Understanding the spread of Fake News with BBC Worldwide


BBC Worldwide wanted to explore the Fake News phenomenon across a number of international markets with a view to building a strategy for reducing its negative impact, as well as to feed into a Fake News conference, radio broadcast and a series of press articles. 

With Kenya and Nigeria as key markets for the BBC in East and West Africa, Flamingo’s people insight team carried out in-home qualitative interviews across three cities in Nigeria and two in Kenya to gain a detailed view of their behaviour and motivations around sharing fake news.

We had detailed conversations touching on multiple aspects of their lives – from childhood to adulthood, their influences, their idols, their likes and dislikes, their reaction to their changing environments, their news consumption, their usage of digital platforms, their social, cultural, and political perspectives and their sharing activity, eventually arriving at the topic of fake news. 

In addition to these interviews, we carried out two friendship triads in each market. In total, the Flamingo team carried out 80+ hours of in depth interviews across five cities. Flamingo’s semiotics team analysed academic literature on fake news, alongside the sources provided in-field and from the research team, to understand the structure and executional techniques of fake news. They specifically examined visual style, executional techniques, how fake news conveys authority, and how fake news promotes shareability.
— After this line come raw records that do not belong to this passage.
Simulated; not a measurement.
{"formula": "Ba4Zn", "space_group": "I4/mmm", "property": "Bader charges", "method": {"name": "r²SCAN, with Bader's analysis of the density", "program": "our DFT code", "known_error": "In our tests on over 100 crystals, our DFT code's and VASP's mean charges of an element differed by 0.01 e in the median, and by about 0.3 e at most, in perchlorates, where our DFT code's match a calculation with all the electrons."}, "notes": ["Sites are numbered by element in the order of the structure's list, and are given only where an element's atoms differ by 0.05 e or more.", "A Bader charge is not an oxidation state: in a salt it's usually smaller, and in an alloy it also counts how the atoms share the space.", "Our own script averages the atoms' charges, and gives any maximum of the density on a bond between two like atoms of a non-metal or metalloid to those atoms.", "Electrons between the atoms, as in an electride, count as an atom's unless the density has a maximum there.", "The remaining notes are on the crystal's structure and ground state.", "r²SCAN can give a metal moments that are too large, or that the real one lacks, and can choose the wrong order."], "caution": "The crystal's structure or ground state is in some doubt; see the notes after the results.", "structure": {"cell": {"a": 4.232, "c": 29.337}, "sites": [["Ba", "4e", 0, 0, 0.1901], ["Ba", "4e", 0, 0, 0.4352], ["Zn", "2a", 0, 0, 0]], "relaxed_in": "r²SCAN", "starting_structure": "a calculated one from the Alexandria database"}, "values": {"mean_charges_e": {"Ba": 0.36, "Zn": -1.45}, "charges_of_unlike_sites_e": {"Ba1": -0.02, "Ba2": 0.75}, "mean_basin_volumes_Å3": {"Ba": 54.2, "Zn": 45.8}}, "ground_state": {"method": "r²SCAN", "program": "our DFT code", "energy_above_hull_meV_per_atom": 7, "magnetic_order": "antiferromagnetic"}, "notes_on_the_results": {"notes": ["The remaining notes are on the crystal's structure and ground state.", "In its magnetic order, a distortion strains the crystal by up to 0.7% and shifts atoms by up to 0.04 Å, which is averaged out in the structure that is given."]}, "run_times": {"this_property": ["Our DFT code, r²SCAN single point with Bader charges, 2 runs (10 atoms, 196 k-points, spin-polarised): 5.3 to 5.4 min each on 16 vCPUs (AMD EPYC)."]}}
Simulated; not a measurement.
{"formula": "CdZnS2", "space_group": "Pmn2_1", "property": "second-order optical susceptibility", "method": {"name": "r²SCAN perturbation theory to third order, for the electrons at low frequency with the ions held", "program": "The DFT code, with our own scripts for the figures over directions", "known_error": "In our tests on 17 crystals with gaps over 1.5 eV in r²SCAN, a main entry was typically 15% from the one measured with infrared light and at worst 3 times it, in NaNO₂, and small entries were far rougher."}, "notes": ["The response has local fields but no excitons, and keeps r²SCAN's own gap, which is about 2.0 eV on its k-mesh, though a mesh can miss the band edges.", "d is half of χ⁽²⁾, in Voigt's notation with x, y and z along a, b and c. Symmetry, and Kleinman's at low frequency, gives the entries that aren't listed, and all change sign in the inverted crystal.", "A powder's d is Kurtz and Perry's root mean square over orientations, which ignores phase matching. The largest d is a size, without its sign.", "Miller's ratio is the powder's d over the cube of the mean linear susceptibility.", "The remaining notes are on the crystal's structure and ground state.", "The gap in r²SCAN is typically 20 to 30% too narrow, by our tests."], "structure": {"cell": {"a": 3.956, "b": 6.984, "c": 6.455}, "sites": [["Cd", "2a", 0, 0.0945, 0], ["Zn", "2a", 0, 0.4223, 0.4976], ["S", "2a", 0, 0.1053, 0.608], ["S", "2a", 0, 0.4367, 0.1322]], "relaxed_in": "r²SCAN", "starting_structure": "a calculated one from the Alexandria database"}, "values": {"powder_d_pm_per_V": 6.4, "largest_d_with_pump_and_harmonic_polarised_alike_pm_per_V": 12.8, "light_polarised_for_that_d": "along c", "d_pm_per_V": {"d33": -12.8, "d32": 5.48, "d31": 5.44}, "refractive_indices_for_light_polarised": {"along a": 2.316, "along b": 2.347, "along c": 2.333}, "miller_ratio_pm_per_V": 0.073}, "ground_state": {"method": "r²SCAN", "program": "dft", "energy_above_hull_meV_per_atom": 21, "magnetic_order": "none"}, "notes_on_the_results": {"notes": ["The remaining notes are on the crystal's structure and ground state.", "Another structure of this formula, one built by analogy in space group I-42d, lies 13 meV per atom below the crystal."]}, "run_times": {"this_property": ["r²SCAN DFPT Raman tensors and χ⁽²⁾ with their ground state (8 atoms, 96 k-points, 462-point k-mesh for the density and further k-points of its own for the field's response): 3.4 min on 16 vCPUs (Intel Xeon)."]}}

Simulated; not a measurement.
{"formula": "SrGa2Cl8", "space_group": "P2/c", "property": "Bader charges", "method": {"name": "r²SCAN+rVV10, with Bader's analysis of the density", "program": "our DFT code", "known_error": "In our tests on over 100 crystals, our DFT code's and VASP's mean charges of an element differed by 0.01 e in the median, and by about 0.3 e at most, in perchlorates, where our DFT code's match a calculation with all the electrons."}, "notes": ["A Bader charge is not an oxidation state: in a salt it's usually smaller, and in an alloy it also counts how the atoms share the space.", "Our own script averages the atoms' charges, and gives any maximum of the density on a bond between two like atoms of a non-metal or metalloid to those atoms.", "The remaining notes are on the crystal's structure and ground state.", "The gap of a halide in r²SCAN+rVV10 is typically 25 to 35% too narrow, by our tests."], "structure": {"cell": {"a": 6.696, "b": 6.976, "c": 12.892, "beta": 92.33}, "sites": [["Sr", "2e", 0, 0.1748, 0.25], ["Ga", "4g", 0.18, 0.2536, 0.9131], ["Cl", "4g", 0.1289, 0.1637, 0.6197], ["Cl", "4g", 0.231, 0.3357, 0.0755], ["Cl", "4g", 0.2694, 0.4964, 0.3242], ["Cl", "4g", 0.3534, 0.002, 0.8695]], "relaxed_in": "r²SCAN+rVV10", "starting_structure": "a guess, made by putting other elements into another crystal's structure, and relaxing or resizing it with learned potentials"}, "values": {"mean_charges_e": {"Sr": 1.65, "Ga": 1.66, "Cl": -0.62}, "mean_basin_volumes_Å3": {"Sr": 18.6, "Ga": 10.6, "Cl": 31.9}}, "ground_state": {"method": "r²SCAN+rVV10", "program": "our DFT code", "energy_above_hull_meV_per_atom": 0, "magnetic_order": "none"}, "run_times": {"this_property": ["Our DFT code, r²SCAN+rVV10 single point with Bader charges (22 atoms, 64 k-points): 11 s on 16 vCPUs (AMD EPYC)."]}}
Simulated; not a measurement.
{"formula": "Ag6InSb", "space_group": "P4/mmm", "property": "orbital make-up of the electronic states", "method": {"name": "r²SCAN, with Löwdin's projections of the states", "program": "our DFT code", "known_error": "In our tests on 61 crystals, our DFT code and VASP agreed within 0.05 eV on a centre and 1 point on a share nine times in ten, but another choice of orbitals often changes a share by 10 to 60% of itself, and typically moves a centre by 0.1 eV, or by 0.3 for an early metal's d and 0.7 for a metal's p."}, "notes": ["Our DFT code projects the states on free atoms' orbitals, made orthogonal by Löwdin's method, and our own script averages over energy, so counts and shares are approximate.", "A shell's centre is the mean energy of the middle 80% of its filled states, over all its element's atoms, and its marks are the means around their 10% and 90% points. Its count includes its share of the bonds, so a formally empty shell has one too.", "Energies are from the Fermi level, and states are counted down to −12 eV, or −17 for In 5s, In 5p, Sb 5s and Sb 5p. A shell may have gaps between its marks, so its centre is a mean and needn't be a level. Weight in a distant band can pull a mark far out, and the centre too.", "Densities of states are of both spins, and are converged to about 5%, except beside narrow peaks and in dips. Those at the Fermi level are averaged over about 0.1 eV, so beside a steep edge they take in its tail.", "The rest of the states lies in shells that aren't named, such as most elements' outer s, or in no orbital, as between the atoms. Most metals' empty p shells aren't projected on, so their neighbours' counts and shares take in part of that weight.", "These states are calculated without spin–orbit coupling, which would split In 5p and Sb 5p."], "structure": {"cell": {"a": 4.197, "c": 8.561}, "sites": [["Ag", "1a", 0, 0, 0], ["Ag", "1b", 0, 0, 0.5], ["Ag", "4i", 0, 0.5, 0.2442], ["In", "1c", 0.5, 0.5, 0], ["Sb", "1d", 0.5, 0.5, 0.5]], "relaxed_in": "r²SCAN", "starting_structure": "a calculated one from the Alexandria database"}, "values": {"filled_shells": {"Ag 4d": {"electrons_per_atom": 9.8, "centre_eV": -4.99, "lower_mark_eV": -6.1, "upper_mark_eV": -3.8}, "In 5s": {"electrons_per_atom": 1.4, "centre_eV": -5.93, "lower_mark_eV": -8.2, "upper_mark_eV": -1.2}, "In 5p": {"electrons_per_atom": 2.5, "centre_eV": -3.39, "lower_mark_eV": -6.4, "upper_mark_eV": -0.5}, "Sb 5s": {"electrons_per_atom": 1.8, "centre_eV": -9.4, "lower_mark_eV": -10.9, "upper_mark_eV": -2.8}, "Sb 5p": {"electrons_per_atom": 3.9, "centre_eV": -3.37, "lower_mark_eV": -6.4, "upper_mark_eV": -0.6}}, "states_at_the_fermi_level_per_eV_per_atom": 0.25, "mean_states_per_eV_per_atom_in_ranges_from_the_fermi_level": {"−1.5 to 0 eV": 0.33, "−0.3 to 0 eV": 0.29, "0 to 0.3 eV": 0.24, "0 to 1.5 eV": 0.25}, "shares_at_the_fermi_level_percent": {"Sb 5p": 25, "In 5p": 24, "Ag 4d": 13, "In 5s": 6, "Sb 5s": 2, "the rest": 30}, "states_at_the_fermi_level_per_eV_per_atom_of_its_element": {"Ag 4d": 0.045, "In 5s": 0.12, "In 5p": 0.48, "Sb 5s": 0.049, "Sb 5p": 0.51}}, "ground_state": {"method": "r²SCAN", "program": "our DFT code", "energy_above_hull_meV_per_atom": 64, "magnetic_order": "none"}, "notes_on_the_results": {"notes": ["Within 1.5 eV of the Fermi level the density of states, per eV and atom and averaged over about 0.1 eV, is highest (0.37) at −1.30 eV. Within 1.5 eV of the Fermi level it is lowest (0.23) at +0.30 eV."]}, "run_times": {"this_property": ["Our DFT code, r²SCAN single point with density of states (8 atoms, 324 k-points, 2,048-point k-mesh for the density of states): 25 s on 16 vCPUs (Intel Xeon)."]}}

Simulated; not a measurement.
{"formula": "Sc4AuInC2", "space_group": "P-6m2", "property": "electric field gradients and quadrupole couplings", "method": {"name": "r²SCAN", "program": "dft", "known_error": "In our tests on 74 crystals, none a known magnet or with a U, 83 quadrupole couplings lay typically 10% from the measured ones, but small ones can be far off, and in four salts with nearly degenerate d orbitals Fe's Mössbauer splittings were mostly 1.6 to 3 times too large."}, "notes": ["The gradients are for atoms at rest. Vzz is the tensor's principal value of largest size. A coupling is the size of eQVzz/h, for the isotope's tabulated quadrupole moment Q (Stone, IAEA, INDC(NDS)-0833, 2021). A site's number counts its element's sites in the structure's order. The gradients are calculated with harder PAW data than usual, which can change the gradients at elements other than Au by about a tenth.", "Spin–orbit coupling is left out, which can move the gradients at and beside Au and In. In our tests it moved some heavy elements' by next to nothing, and Bi's in Bi₂Se₃ by over half.", "The gradients are those of the magnetic state, whose order, uneven filling of the orbitals or slight distortion can give a site a gradient or an asymmetry that the structure's symmetry forbids. Where it makes a site's atoms differ, the largest is given. An NQR line leaves out the hyperfine field of that order, which would split it."], "caution": "Some of these results are doubtful; see the notes after them.", "structure": {"cell": {"a": 3.375, "c": 14.304}, "sites": [["Sc", "2g", 0, 0, 0.3213], ["Sc", "2h", "1/3", "2/3", 0.1517], ["Au", "1a", 0, 0, 0], ["In", "1d", "1/3", "2/3", 0.5], ["C", "2i", "2/3", "1/3", 0.2346]], "relaxed_in": "r²SCAN", "starting_structure": "a calculated one from the Open Quantum Materials Database"}, "values": {"sites": {"Sc1": {"Vzz_1e21_V_per_m2": 1.2, "asymmetry": 0.0, "isotope": "45Sc", "quadrupole_coupling_size_MHz": 6.4, "highest_NQR_line_MHz": 1.37}, "Sc2": {"Vzz_1e21_V_per_m2": 2.11, "asymmetry": 0.0, "isotope": "45Sc", "quadrupole_coupling_size_MHz": 11.2, "highest_NQR_line_MHz": 2.4}, "In": {"Vzz_1e21_V_per_m2": -33.5, "asymmetry": 0.0, "isotope": "115In", "quadrupole_coupling_size_MHz": 625, "highest_NQR_line_MHz": 104}, "C": {"Vzz_1e21_V_per_m2": 0.61, "asymmetry": 0.0}}}, "ground_state": {"method": "r²SCAN", "program": "dft", "energy_above_hull_meV_per_atom": 61, "magnetic_order": "ferromagnetic", "kind_of_order_is_decided_in_this_method": false}, "notes_on_the_results": {"notes": ["By Löwdin's projections, Au's d orbitals hold 9.70 electrons, and dxy + dx²−y² − (dxz + dyz)/2 − dz² is +0.05, with z along the axis of Vzz. These counts move charge from anions to cations, so they compare only between sites with like neighbours, and to about 0.03 electron. A positive imbalance makes Vzz more positive, but uneven p orbitals, which aren't counted, often outweigh it.", "At Sc1, Sc2, In and C, a coarser mesh of k-points may change the gradient by up to a quarter, or by 0.04 × 10²¹ V/m² where it is small.", "The remaining notes are on the crystal's structure and ground state.", "The magnetic order is undecided, since a rougher run with opposed spins, which are slight within the atomic spheres, ended near or below parallel spins and wasn't followed up. DFT often gives a metal weak moments that the real one lacks, so this one's may not be real."]}, "run_times": {"this_property": ["r²SCAN single point with electric field gradients, 2 runs (8 atoms, spin-polarised, 800 eV cutoff): 67 s (1,805 k-points) and 2.1 min (3,456 k-points) on 16 vCPUs (AMD EPYC).", "r²SCAN single point (8 atoms, 900 k-points, spin-polarised): 1.7 min on 4 vCPUs (AMD EPYC).", "Together these used 58 vCPU-minutes."]}}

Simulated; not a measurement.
{"formula": "K3BiF8", "space_group": "C2/c", "property": "orbital make-up of the electronic states", "method": {"name": "r²SCAN, with Löwdin's projections of the states", "program": "our DFT code", "known_error": "In our tests on 61 crystals, our DFT code and VASP agreed within 0.05 eV on a centre and 1 point on a share nine times in ten, but another choice of orbitals often changes a share by 10 to 60% of itself, and typically moves a centre by 0.1 eV, or by 0.3 for an early metal's d and 0.7 for a metal's p."}, "notes": ["Our DFT code projects the states on free atoms' orbitals, made orthogonal by Löwdin's method, and our own script averages over energy, so counts and shares are approximate.", "A shell's centre is the mean energy of the middle 80% of its filled states, over all its element's atoms, and its marks are the means around their 10% and 90% points. Its count includes its share of the bonds, so a formally empty shell has one too.", "What a shell has below the lowest energy that is counted, as in the 2s bands of N, O and F, is left out, so its count can be short.", "Energies are from the valence-band top, and states are counted down to −12 eV, or −17 for K 3p and Bi 6s. A shell may have gaps between its marks, so its centre is a mean and needn't be a level. Weight in a distant band can pull a mark far out, and the centre too.", "The shares of the highest filled and the lowest empty state are means over any states that are degenerate with them. Those within 0.3 eV can differ, since a flatter band nearby can outweigh that state.", "The rest of the states lies in shells that aren't named, such as most elements' outer s, or in no orbital, as between the atoms. Most metals' empty p shells aren't projected on, so their neighbours' counts and shares take in part of that weight.", "These states are calculated without spin–orbit coupling, which would split Bi 6p.", "The remaining notes are on the crystal's structure and ground state.", "The gap of a halide in r²SCAN is typically 25 to 35% too narrow, by our tests."], "values": {"filled_shells": {"K 3p": {"electrons_per_atom": 6.0, "centre_eV": -9.34, "lower_mark_eV": -9.7, "upper_mark_eV": -9.2}, "Bi 6s": {"electrons_per_atom": 1.0, "centre_eV": -7.9, "lower_mark_eV": -8.2, "upper_mark_eV": -7.9}, "Bi 6p": {"electrons_per_atom": 0.8, "centre_eV": -3.5, "lower_mark_eV": -3.6, "upper_mark_eV": -3.4}, "F 2p": {"electrons_per_atom": 5.6, "centre_eV": -1.32, "lower_mark_eV": -3.1, "upper_mark_eV": -0.3}}, "shares_within_0.3_eV_of_the_valence_band_top_percent": {"F 2p": 99, "the rest": 1}, "shares_within_0.3_eV_of_the_conduction_band_bottom_percent": {"F 2p": 54, "Bi 6s": 35, "the rest": 11}, "shares_of_the_highest_filled_state_percent": {"F 2p": 100}, "shares_of_the_lowest_empty_state_percent": {"F 2p": 50, "Bi 6s": 31, "the rest": 18}}, "structure": {"cell": {"a": 12.413, "b": 6.149, "c": 12.223, "beta": 121.08}, "sites": [["K", "4a", 0, 0, 0], ["K", "8f", 0.2197, 0.4896, 0.1046], ["Bi", "4e", 0, 0.4335, 0.25], ["F", "8f", 0.0094, 0.3738, 0.6127], ["F", "8f", 0.11, 0.2348, 0.4108], ["F", "8f", 0.122, 0.2497, 0.2111], ["F", "8f", 0.172, 0.3974, 0.8514]], "relaxed_in": "r²SCAN", "starting_structure": "a guess, made by putting other elements into another crystal's structure, and relaxing or resizing it with learned potentials"}, "ground_state": {"method": "r²SCAN", "program": "our DFT code", "energy_above_hull_meV_per_atom": 0, "magnetic_order": "none"}, "notes_on_the_results": {"notes": ["The highest energy at which K 3p holds most of the states is −9.11 eV, and the next band begins 1.05 eV above that."]}, "run_times": {"this_property": ["Our DFT code, r²SCAN single point with density of states (24 atoms, 5×5×5 k-mesh, 11×11×11 k-mesh for the density of states): 2.5 min on 16 vCPUs (Intel Xeon)."]}}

Flamingo delivered a fresh understanding to BBC Worldwide of fake news in these markets, and highlighted the opportunity and need to reduce the blurred lines between legitimate and sources known to have published fake news for creating a healthier media environment.

One of our team was flown out to Kenya to speak at the BBC Fake News conference and was later interviewed on BBC Worldwide Radio, which has 75 million listeners. Our research fed into a number of publications on the BBC News website when the Fake News topic took over the homepage as a feature.